- _Reading passage_
· · · · · · ·

Deep workflow #48

DinoBektesevic · 2024-11-26T18:54:04Z

Implements the DEEP Workflow used to analyze the single ccd single night search, but can be used to run on any set of image collections in a directory.

Additional log parsing and visualization functionality is provided.

Solution Description

Workflow

Running the Workflow is a multi-step process which includes additional preparation and cleanup work that executes at the
submit location:

Run prep
- Load runtime config
- find all files in staging_directory that match ic_filename_pattern
- filter out unwanted files based on the name
Run KBMOD Search
Summarize the workflow execution
- Parse logs, create a list of failed and successful logs
- Create a workflow Gantt chart

The config section that gives the directory, pattern and exclusion can look like:

[workflow]
staging_directory = "collections"
ic_filename_pattern = "*collection"
skip_ccds = ["002", "031", "061"]

The workflow writes to logs, resampled_wus, results and plots directories. There are two additional smaller workflows added - the one that just runs step2 and one that just runs postscript. These are mostly good for testing and short-cutting the entire workflow for debugging purposes.

Running a KBMOD search is a 3 step process:

step 1 (executed on CPUs)

· · · · · · ·

- _Work item_
According to the passage on the DEEP Workflow, which four directories does the workflow write to?

- _Collected data_
· · · · · · ·

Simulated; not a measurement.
{"formula": "BaYCuTe3", "space_group": "Cmcm", "property": "point defect", "of": {"defect": "Te vacancy", "site": ["Te", "8f", 0, 0.3625, 0.5613]}, "method": {"name": "DD-RSH-CAM supercell at one k-point, with the atoms held where r²SCAN+rVV10 left them after a search in PBEsol, and corrected for its size", "program": "VASP 6.6.1, with our DFT code for the band gap and the permittivities, and pydefect 0.10.1 for the correction", "known_error": "Seven anion vacancies' levels were 0.2 eV from measured ones on average."}, "notes": ["Only the nearest neighbours are listed, so longer bonds may be left out.", "The remaining notes are on the crystal's structure and ground state.", "r²SCAN+rVV10 puts Cu's and Ag's filled d levels too high, so such a compound's gap is typically 0.6 to 1.1 eV too narrow, and can close.", "With spin–orbit coupling a gap in r²SCAN+rVV10 is usually too narrow, so it needn't be nearer the real one than the gap without."], "caution": "Some of these results are doubtful; see the notes after them.", "structure": {"cell": {"a": 4.41, "b": 14.79, "c": 11.355}, "sites": [["Ba", "4c", 0, 0.2507, 0.25], ["Y", "4a", 0, 0, 0], ["Cu", "4c", 0, 0.5334, 0.25], ["Te", "4c", 0, 0.9306, 0.25], ["Te", "8f", 0, 0.3625, 0.5613]], "relaxed_in": "r²SCAN+rVV10", "starting_structure": "a measured one from the Crystallography Open Database"}, "values": {"host_band_gap_eV": 1.36, "further_charges_may_be_stable": true}, "ground_state": {"method": "r²SCAN+rVV10", "program": "our DFT code", "energy_above_hull_meV_per_atom": 0, "magnetic_order": "none"}, "notes_on_the_results": {"notes": ["Charges from +2 to 0 were calculated, in a supercell of 48 atoms whose images lie 9.9 Å apart. There, at one mean-value k-point, away from Γ, VASP relaxed eight defect structures with PBEsol, and then, with r²SCAN+rVV10, the best at each charge that the defect held. A relaxation stops, often at its first step in the second functional, once it is predicted to gain under 4 meV more in the first or 8 meV in the second, and that gain is counted. One that runs out of steps may have up to 50 meV left. The size correction (after Kumagai and Oba) uses a static permittivity of 13.5 to 17.6 by axis. Of two sites it is on the one that is lowest at a charge of +2, by 0.41 eV in PBEsol. Its other charges were started only there, and on another site its levels may differ.", "VASP then ran DD-RSH-CAM on two of the defect's structures and on the perfect cell, with the atoms held. Those are the states that were stable in r²SCAN or might become so, and the hybrid hasn't tested any other charge. The valence-band top is the perfect cell's highest level, moved by r²SCAN's step from its k-point to the true top, and the gap of 1.4 eV is DD-RSH-CAM's by our DFT code. These values leave out spin–orbit coupling, which narrows the ground state's gap by 0.19 eV. DD-RSH-CAM's share of exact exchange falls from 100% at short range to 12% at long range, which is the inverse of the crystal's electronic permittivity, and is half way between at 0.4 Å. In our tests DD-RSH-CAM gives Cu₂O its measured gap, but makes those of CuCl, CuBr and CuI 0.5 to 0.8 eV too wide.", "As the Fermi level rises through the gap, the defect's charge goes from +2 to 0. (+2/0) lies 1.07 eV above the valence-band top and 0.29 eV below the conduction-band bottom. It takes more than one electron at once (negative U), and there the charge +1 lies 0.17 eV higher by a hydrogen-like estimate. No negative state was found to be stable in the gap.", "Counting from the valence-band top, the study from r²SCAN+rVV10's energies, in HSE06's gap of 1.2 eV, has (+2/0) at 0.74 eV. That puts (+2/0) 0.43 eV below HSE06's conduction-band bottom.", "At a charge of +2, one Cu atom nearby moves 1.4 Å away from the site, and then has 4 Te at 2.57 to 2.82 Å and 2 Y at 2.95 Å. At a charge of 0, its nearest Cu (at first 2.64 Å away) moves about 0.7 Å inwards, and its 2 nearest Y (at first 3.08 Å away) move about 0.05 Å inwards.", "No run was made at a negative charge, since the search stops where PBEsol shows no level of the defect's own for more electrons, so such a state isn't ruled out."]}, "run_times": {"this_property": ["Our DFT code, r²SCAN DFPT permittivity and Born charges with their ground state (12 atoms, 80 k-points, 605-point k-mesh for the density and further k-points of its own for the field's response): 2.6 min on 16 vCPUs (AMD EPYC).", "Our DFT code, RPA@r²SCAN dielectric matrix at one q-point with its ground state (12 atoms, 3 k-points, 1,545 empty bands, 150 eV screening cutoff): 56 s on 16 vCPUs (AMD EPYC).", "Our DFT code, DD-RSH-CAM single point (12 atoms, 48 k-points): 2.6 min on 16 vCPUs (AMD EPYC).", "Our DFT code, DD-RSH-CAM's screened stand-in single point with band energies (12 atoms, 48 k-points, bands at 1 k-point): 4.0 min on 16 vCPUs (AMD EPYC).", "Our DFT code, r²SCAN single point, 2 runs (12 atoms): 10 s (24 k-points) and 18 s (120 k-points) on 4 vCPUs (AMD EPYC).", "Our DFT code, r²SCAN single point with band energies (12 atoms, 80 k-points, bands at 82 k-points): 15 s on 16 vCPUs (AMD EPYC).", "Our DFT code, r²SCAN single point with band energies (12 atoms, 80 k-points, bands at 17 k-points): 11 s on 4 vCPUs (AMD EPYC).", "Our DFT code, HSE06 single point with band energies (12 atoms, 48 k-points, bands at 1 k-point): 3.0 min on 16 vCPUs (AMD EPYC).", "Our DFT code, HSE06 single point (12 atoms, 48 k-points): 2.6 min on 16 vCPUs (AMD EPYC).", "Our DFT code, r²SCAN single point with band energies (12 atoms, 81 k-points, bands at 4 k-points): 20 s on 4 vCPUs (AMD EPYC).", "Our DFT code, r²SCAN DFPT Γ-point phonons, permittivity and Born charges with their ground state (12 atoms, 80 k-points, 605-point k-mesh for the density and further k-points of its own for the field's response): 2.7 min on 16 vCPUs (AMD EPYC).", "pydefect, finite-size charge corrections, 7 runs: 2 to 3 s each on 4 vCPUs, summing to 18 s.", "Its runs, timed or not, include those on the perfect crystal, and the semilocal search for the defect's structures."]}}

· · · · · · ·

- _Task output_
logs, resampled_wus, results and plots